▶ _Required actions_:
- a) Using the text on Edison's spirit phone, explain in one or two sentences why the device's promise made many people think of the telegraph and air flight.
- b) Answer these questions from the text on Edison's spirit phone, marking the answers the same way.
(i) Who was pestering the depressed husband in the French cartoon?
(ii) With which ear specialist did Bell invent the "ear phonautograph"?
(iii) What did Edison theorize that our personalities are made of?

▶ _Text block_:
==========
As magazines regurgitated the story, Edison’s somewhat pragmatic approach to the spirit world morphed into evidence that he was (or soon could be) regularly chatting with ghosts. A French cartoon from the time depicted a depressed husband being pestered by his mother-in-law beyond the grave via Edison’s spirit phone.
That a well-respected scientist who greatly influenced modern technology could try to contact spirits might seem unlikely to the public now. But when Edison spoke of his idea in 1920, spiritualists were still going strong in the United States—some even called themselves “phone-voyants,” and claimed that they could harness the electric signals in conventional phones to interpret spirits.
For many, the spirit phone’s unbelievable promise invoked technologies like the telegraph and air flight, which were both seen as impossible until proven otherwise. The public was, for example, aghast at Edison’s phonograph when it was new in 1877, an invention many felt “could turn the ancient dream of immortality into reality, in an attempt to cheat death,” Baudouin notes in the documentary Thomas Edison & the Realms Beyond.
At the time, communicating with spirits didn’t seem much more impossible than harnessing electricity. Other similarly eerie ideas appeared during this time too. Thomas Watson, the well-regarded assistant of telephone inventor Alexander Graham Bell, also dabbled in the idea of a spirit phone; while an invention by Bell and ear specialist Clarence J. Blake, the “ear phonautograph,” recorded sounds using a stylus attached to a human ear and skull.
During Edison’s lifetime, science and technology advanced at a rapid clip, giving us the gas-powered car and the theory of relativity. These unexpected advancements seemed endless, and the possibility of a physical spirit seemed plausible. Edison mused to American Magazine that scientists studying electricity would probably be the first people to review his device. “It would cause a tremendous sensation if successful,” he said. Yet if his device failed, he added, our belief in the spirit world would wane significantly.
Speaking to loved ones beyond the grave may have appealed to the public, but for Edison this was a matter of strict science. Edison believed that life was indestructible, and that the “quantity could never be increased or decreased.” He theorized that like our bodies, our personalities have a physical form, made of tiny “entities” similar to our current view of atoms. He thought these entities might exist after humans passed away—a personality-based residue of loose memories and thoughts, containing part of who a person was during life.
==========
▶ _Source data_:
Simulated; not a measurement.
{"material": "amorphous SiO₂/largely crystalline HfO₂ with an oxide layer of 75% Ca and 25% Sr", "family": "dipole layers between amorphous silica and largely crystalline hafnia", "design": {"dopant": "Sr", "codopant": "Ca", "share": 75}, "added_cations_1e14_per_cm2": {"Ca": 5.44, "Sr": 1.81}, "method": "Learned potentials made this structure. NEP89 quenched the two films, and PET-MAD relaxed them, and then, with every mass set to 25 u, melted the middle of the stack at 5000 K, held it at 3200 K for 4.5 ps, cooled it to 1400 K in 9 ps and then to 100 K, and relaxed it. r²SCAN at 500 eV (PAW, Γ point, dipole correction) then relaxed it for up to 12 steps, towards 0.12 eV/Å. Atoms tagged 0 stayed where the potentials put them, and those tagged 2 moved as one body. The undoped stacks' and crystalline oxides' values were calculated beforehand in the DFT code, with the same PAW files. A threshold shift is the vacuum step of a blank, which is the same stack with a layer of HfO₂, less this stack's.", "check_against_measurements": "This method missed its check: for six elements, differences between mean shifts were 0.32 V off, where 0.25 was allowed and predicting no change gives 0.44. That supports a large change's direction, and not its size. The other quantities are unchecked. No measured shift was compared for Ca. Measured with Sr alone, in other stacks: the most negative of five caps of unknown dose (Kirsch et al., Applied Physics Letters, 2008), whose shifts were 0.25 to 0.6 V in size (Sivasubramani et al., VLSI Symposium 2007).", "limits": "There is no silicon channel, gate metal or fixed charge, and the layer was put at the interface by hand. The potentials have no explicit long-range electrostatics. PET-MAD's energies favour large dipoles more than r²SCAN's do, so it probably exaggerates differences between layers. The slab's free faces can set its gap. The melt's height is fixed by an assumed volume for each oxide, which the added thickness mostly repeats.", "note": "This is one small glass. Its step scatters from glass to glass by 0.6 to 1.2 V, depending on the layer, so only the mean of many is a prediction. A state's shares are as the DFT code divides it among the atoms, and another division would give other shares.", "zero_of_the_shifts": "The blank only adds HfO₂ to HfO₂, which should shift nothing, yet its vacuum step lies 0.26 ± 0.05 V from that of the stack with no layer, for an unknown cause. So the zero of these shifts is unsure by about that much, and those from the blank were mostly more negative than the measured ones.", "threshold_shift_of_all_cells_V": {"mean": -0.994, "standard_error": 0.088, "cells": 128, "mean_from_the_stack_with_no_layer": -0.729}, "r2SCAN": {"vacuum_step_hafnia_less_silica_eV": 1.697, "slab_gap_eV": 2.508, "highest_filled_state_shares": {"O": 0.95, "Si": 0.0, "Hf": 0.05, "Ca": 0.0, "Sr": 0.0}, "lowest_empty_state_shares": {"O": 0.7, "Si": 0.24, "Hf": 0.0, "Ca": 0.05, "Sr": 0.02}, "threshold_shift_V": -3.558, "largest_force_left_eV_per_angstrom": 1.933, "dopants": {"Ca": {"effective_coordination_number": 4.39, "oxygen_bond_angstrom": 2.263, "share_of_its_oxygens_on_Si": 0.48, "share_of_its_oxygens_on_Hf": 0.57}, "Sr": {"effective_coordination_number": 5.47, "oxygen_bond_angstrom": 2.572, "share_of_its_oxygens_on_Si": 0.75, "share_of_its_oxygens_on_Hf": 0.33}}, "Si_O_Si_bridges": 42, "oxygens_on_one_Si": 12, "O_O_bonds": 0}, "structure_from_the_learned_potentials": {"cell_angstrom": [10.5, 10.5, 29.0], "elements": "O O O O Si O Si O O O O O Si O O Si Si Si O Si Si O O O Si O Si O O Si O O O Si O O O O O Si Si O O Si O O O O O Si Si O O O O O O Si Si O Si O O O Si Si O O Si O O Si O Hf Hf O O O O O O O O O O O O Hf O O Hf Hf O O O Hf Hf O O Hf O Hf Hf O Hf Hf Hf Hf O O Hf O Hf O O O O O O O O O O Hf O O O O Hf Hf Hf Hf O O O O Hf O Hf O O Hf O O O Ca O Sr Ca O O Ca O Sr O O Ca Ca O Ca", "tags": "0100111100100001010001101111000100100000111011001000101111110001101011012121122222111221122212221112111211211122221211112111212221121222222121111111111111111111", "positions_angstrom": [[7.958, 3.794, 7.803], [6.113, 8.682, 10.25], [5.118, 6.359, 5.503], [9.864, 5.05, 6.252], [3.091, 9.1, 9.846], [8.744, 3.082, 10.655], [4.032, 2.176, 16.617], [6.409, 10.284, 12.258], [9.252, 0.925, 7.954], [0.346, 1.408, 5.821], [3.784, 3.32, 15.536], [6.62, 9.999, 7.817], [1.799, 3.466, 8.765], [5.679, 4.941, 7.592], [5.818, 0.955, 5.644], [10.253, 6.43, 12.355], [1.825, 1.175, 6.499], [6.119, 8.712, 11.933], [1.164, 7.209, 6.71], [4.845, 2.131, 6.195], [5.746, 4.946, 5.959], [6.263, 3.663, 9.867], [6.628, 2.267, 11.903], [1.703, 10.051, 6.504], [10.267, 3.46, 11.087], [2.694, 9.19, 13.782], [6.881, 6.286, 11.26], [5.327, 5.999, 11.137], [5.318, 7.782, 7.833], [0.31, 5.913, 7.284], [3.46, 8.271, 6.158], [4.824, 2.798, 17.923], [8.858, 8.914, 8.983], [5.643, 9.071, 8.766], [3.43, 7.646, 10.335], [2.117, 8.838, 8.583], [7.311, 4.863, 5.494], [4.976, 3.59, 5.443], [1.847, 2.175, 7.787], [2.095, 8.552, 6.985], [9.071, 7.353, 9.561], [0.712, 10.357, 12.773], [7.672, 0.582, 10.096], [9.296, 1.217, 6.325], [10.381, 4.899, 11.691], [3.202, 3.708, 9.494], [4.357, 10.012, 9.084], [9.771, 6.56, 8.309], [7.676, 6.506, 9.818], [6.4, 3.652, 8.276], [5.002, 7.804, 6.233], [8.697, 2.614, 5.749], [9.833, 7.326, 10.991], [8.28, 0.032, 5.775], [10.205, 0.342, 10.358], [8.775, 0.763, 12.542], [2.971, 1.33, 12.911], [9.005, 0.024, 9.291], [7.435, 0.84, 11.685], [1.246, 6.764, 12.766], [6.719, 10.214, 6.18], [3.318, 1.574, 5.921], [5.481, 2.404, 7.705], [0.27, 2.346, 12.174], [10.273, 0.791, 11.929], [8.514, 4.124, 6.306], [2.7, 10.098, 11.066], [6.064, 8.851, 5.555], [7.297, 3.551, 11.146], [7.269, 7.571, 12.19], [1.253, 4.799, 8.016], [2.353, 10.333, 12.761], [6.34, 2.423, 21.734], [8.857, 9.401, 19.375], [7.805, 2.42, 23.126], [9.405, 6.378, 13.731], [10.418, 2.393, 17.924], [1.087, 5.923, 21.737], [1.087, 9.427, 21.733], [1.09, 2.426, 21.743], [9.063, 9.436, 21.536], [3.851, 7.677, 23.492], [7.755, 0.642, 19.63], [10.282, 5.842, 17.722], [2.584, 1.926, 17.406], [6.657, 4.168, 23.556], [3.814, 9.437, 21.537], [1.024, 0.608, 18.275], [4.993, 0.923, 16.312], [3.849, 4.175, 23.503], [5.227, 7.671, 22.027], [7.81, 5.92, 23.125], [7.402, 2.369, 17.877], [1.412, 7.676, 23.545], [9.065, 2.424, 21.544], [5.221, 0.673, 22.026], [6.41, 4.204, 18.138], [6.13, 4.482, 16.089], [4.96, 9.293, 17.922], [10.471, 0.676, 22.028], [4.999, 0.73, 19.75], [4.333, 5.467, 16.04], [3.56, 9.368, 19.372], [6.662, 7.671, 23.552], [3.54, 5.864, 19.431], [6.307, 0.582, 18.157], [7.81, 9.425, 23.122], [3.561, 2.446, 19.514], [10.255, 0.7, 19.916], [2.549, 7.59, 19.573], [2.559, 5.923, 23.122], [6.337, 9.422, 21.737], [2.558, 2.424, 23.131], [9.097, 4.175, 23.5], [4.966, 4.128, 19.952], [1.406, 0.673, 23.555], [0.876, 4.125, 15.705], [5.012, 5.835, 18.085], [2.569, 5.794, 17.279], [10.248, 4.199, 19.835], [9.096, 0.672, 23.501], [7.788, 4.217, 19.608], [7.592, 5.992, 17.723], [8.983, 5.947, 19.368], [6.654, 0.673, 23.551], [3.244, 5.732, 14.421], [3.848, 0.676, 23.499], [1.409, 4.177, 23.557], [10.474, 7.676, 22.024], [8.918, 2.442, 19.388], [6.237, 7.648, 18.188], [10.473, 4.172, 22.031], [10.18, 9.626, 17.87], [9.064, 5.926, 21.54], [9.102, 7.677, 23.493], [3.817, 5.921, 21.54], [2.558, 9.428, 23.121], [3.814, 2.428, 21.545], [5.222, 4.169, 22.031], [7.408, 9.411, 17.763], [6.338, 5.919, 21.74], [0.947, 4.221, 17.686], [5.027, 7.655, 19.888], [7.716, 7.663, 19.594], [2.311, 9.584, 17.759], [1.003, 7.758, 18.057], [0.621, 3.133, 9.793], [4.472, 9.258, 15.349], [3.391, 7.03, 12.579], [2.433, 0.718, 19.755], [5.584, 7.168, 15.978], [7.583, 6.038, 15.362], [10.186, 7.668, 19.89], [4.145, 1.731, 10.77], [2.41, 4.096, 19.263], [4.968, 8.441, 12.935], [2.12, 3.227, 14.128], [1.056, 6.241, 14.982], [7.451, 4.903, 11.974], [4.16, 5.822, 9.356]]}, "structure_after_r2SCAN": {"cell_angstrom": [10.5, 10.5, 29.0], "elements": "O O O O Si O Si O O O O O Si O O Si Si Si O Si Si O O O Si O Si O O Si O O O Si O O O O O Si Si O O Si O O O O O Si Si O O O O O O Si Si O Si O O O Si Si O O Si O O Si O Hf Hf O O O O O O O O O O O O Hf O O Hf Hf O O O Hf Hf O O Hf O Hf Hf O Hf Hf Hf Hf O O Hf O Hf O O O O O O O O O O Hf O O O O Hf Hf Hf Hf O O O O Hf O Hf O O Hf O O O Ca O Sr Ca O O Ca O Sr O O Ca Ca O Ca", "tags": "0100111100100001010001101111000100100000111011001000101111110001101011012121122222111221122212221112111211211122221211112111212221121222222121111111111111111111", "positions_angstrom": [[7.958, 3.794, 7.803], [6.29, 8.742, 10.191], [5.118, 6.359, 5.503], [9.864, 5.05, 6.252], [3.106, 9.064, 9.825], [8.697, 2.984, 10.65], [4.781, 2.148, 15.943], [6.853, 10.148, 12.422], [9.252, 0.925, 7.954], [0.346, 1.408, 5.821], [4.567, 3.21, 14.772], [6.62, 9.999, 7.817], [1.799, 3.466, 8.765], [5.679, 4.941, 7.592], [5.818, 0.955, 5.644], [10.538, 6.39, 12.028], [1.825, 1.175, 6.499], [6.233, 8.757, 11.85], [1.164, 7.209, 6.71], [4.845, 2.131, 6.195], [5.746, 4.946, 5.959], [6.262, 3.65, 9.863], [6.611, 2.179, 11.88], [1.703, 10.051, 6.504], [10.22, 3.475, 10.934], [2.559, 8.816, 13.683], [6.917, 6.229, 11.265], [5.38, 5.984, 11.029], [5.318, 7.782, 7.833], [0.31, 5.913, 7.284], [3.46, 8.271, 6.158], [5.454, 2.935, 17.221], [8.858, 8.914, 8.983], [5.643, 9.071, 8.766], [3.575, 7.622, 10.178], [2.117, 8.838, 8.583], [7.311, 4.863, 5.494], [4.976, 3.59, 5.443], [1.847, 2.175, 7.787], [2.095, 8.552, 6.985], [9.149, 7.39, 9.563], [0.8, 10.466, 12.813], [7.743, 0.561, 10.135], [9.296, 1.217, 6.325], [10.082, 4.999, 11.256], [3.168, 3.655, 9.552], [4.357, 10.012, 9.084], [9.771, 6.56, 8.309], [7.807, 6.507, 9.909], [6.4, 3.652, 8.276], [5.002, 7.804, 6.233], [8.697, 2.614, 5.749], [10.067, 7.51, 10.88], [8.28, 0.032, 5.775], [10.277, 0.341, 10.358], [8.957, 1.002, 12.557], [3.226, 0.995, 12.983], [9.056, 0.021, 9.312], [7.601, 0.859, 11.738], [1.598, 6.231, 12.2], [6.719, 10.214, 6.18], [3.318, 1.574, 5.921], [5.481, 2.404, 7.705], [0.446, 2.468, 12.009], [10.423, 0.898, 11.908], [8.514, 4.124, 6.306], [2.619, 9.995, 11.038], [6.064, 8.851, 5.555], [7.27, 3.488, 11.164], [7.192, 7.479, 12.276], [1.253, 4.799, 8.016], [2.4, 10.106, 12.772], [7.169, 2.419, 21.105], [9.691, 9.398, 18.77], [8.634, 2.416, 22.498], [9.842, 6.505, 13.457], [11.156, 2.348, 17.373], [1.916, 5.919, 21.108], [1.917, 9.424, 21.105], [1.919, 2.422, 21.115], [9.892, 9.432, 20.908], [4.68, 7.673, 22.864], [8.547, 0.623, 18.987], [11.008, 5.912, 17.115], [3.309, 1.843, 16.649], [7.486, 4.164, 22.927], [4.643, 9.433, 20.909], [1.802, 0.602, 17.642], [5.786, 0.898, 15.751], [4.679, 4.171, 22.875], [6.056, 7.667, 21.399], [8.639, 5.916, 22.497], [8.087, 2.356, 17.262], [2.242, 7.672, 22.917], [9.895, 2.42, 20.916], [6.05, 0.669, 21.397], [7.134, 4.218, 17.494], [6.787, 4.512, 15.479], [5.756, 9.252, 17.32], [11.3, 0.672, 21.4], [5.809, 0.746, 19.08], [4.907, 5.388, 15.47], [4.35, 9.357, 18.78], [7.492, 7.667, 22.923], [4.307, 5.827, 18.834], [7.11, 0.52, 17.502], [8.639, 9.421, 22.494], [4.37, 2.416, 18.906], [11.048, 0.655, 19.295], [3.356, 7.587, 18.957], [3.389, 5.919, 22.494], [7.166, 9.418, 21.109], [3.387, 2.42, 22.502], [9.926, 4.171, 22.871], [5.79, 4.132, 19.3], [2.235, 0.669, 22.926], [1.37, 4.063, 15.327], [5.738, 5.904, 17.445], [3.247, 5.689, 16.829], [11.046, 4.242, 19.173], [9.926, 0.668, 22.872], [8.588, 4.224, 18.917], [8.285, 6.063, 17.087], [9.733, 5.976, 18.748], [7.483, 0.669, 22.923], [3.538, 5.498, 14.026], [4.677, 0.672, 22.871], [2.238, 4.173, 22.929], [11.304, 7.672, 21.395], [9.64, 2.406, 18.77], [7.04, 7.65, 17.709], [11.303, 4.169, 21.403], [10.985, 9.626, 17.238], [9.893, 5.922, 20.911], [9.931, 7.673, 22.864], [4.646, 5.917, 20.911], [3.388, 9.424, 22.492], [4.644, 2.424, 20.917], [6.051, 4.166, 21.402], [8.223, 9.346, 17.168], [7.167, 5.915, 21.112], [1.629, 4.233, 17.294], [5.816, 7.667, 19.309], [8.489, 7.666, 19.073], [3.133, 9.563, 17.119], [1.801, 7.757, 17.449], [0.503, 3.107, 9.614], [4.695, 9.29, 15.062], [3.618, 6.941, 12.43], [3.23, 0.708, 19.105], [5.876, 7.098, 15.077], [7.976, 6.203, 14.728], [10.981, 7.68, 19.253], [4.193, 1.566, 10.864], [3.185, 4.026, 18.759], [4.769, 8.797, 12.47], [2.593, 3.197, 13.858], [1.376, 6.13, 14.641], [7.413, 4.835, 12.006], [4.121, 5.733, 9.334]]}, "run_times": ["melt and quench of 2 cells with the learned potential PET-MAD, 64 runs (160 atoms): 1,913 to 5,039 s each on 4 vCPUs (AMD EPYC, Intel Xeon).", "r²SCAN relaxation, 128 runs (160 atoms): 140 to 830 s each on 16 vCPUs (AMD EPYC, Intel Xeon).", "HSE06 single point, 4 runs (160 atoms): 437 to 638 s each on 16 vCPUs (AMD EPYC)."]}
==========
▶ _Answers to each task_:
- a) Both the telegraph and air flight were seen as impossible until proven otherwise, and the promise of the spirit phone seemed unbelievable too.

- b)
(i) His mother-in-law, from beyond the grave, was pestering him.
(ii) Bell invented it with Clarence J. Blake.
(iii) He theorized that they are made of tiny "entities" similar to our current view of atoms.